The government of Ethiopia should consider to open the media industry for foreign investors, Ethiopian Investment Commission chief said.
“The media is also an investment area. So, we need to look at it. We are currently overhauling our investment legislation. One area we need to look at is, should we for instance consider the private media as an area of investment for foreigners, ” said Abebe Abebayehu, Commissioner of Ethiopian Investment Commission.
“Currently we all know that it is closed for foreigners. That is something we should look at it. We will be happy to have the voices and consultations with the private media concerning what role foreign investors in the media may have in the Ethiopian economy,” he said.

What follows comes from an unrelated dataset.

Calculated properties

mBEEF gives InAs [P-6m2, No. 187] an enthalpy of formation of 0.3 eV atom⁻¹. In the lab, InAs (F-43m) shows a formation enthalpy of -58.6 kJ/mol (298 K).

DFT-HSE06 predicts that MgPbMn2Te4 [R3m, No. 160] (remark: not the ground state) has an enthalpy of formation of -0.7 eV atom⁻¹.

MS1 predicts that BeCdPb2As4 [I-4, No. 82] (remark: doubtful: it includes the strain energy of another functional's geometry) has an enthalpy of formation of 0.0 eV atom⁻¹.

r2SCAN+rVV10 gives WSn3S2Se6 [P2/m, No. 10] an enthalpy of formation of -0.4 eV atom⁻¹.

He made the remark on Friday morning while briefing foreign and local journalists gathered to celebrate the World press Freedom Day in Addis Ababa at the African Union Commission headquarters.
Currently in Ethiopia the ruling party, federal and regional governments are the major players in the media industry of the country, along with over a dozen emerging satellite private TV stations, online media and FM radios as well as around 20 religious TV stations, mainly Christian channels. While the private printing media outlets are very small and limitted to the capital, Addis Ababa.
For long Ethiopia has been known for closing its doors for foreign investors on selected areas including banking, insurance, telecom, transportation, logistics and retail businesses, among others. Meanwhile following the coming to power of the reformist Prime Minister Abiy Ahmed a year ago, the country has been undertaking massive economic and political reforms.
The reform includes partial privatization of Ethio Telecom, Ethiopian Airlines, Ethiopian Shipping Lines, Ethiopian Electric and railways among others. It also includes fully liberalization of these sectors.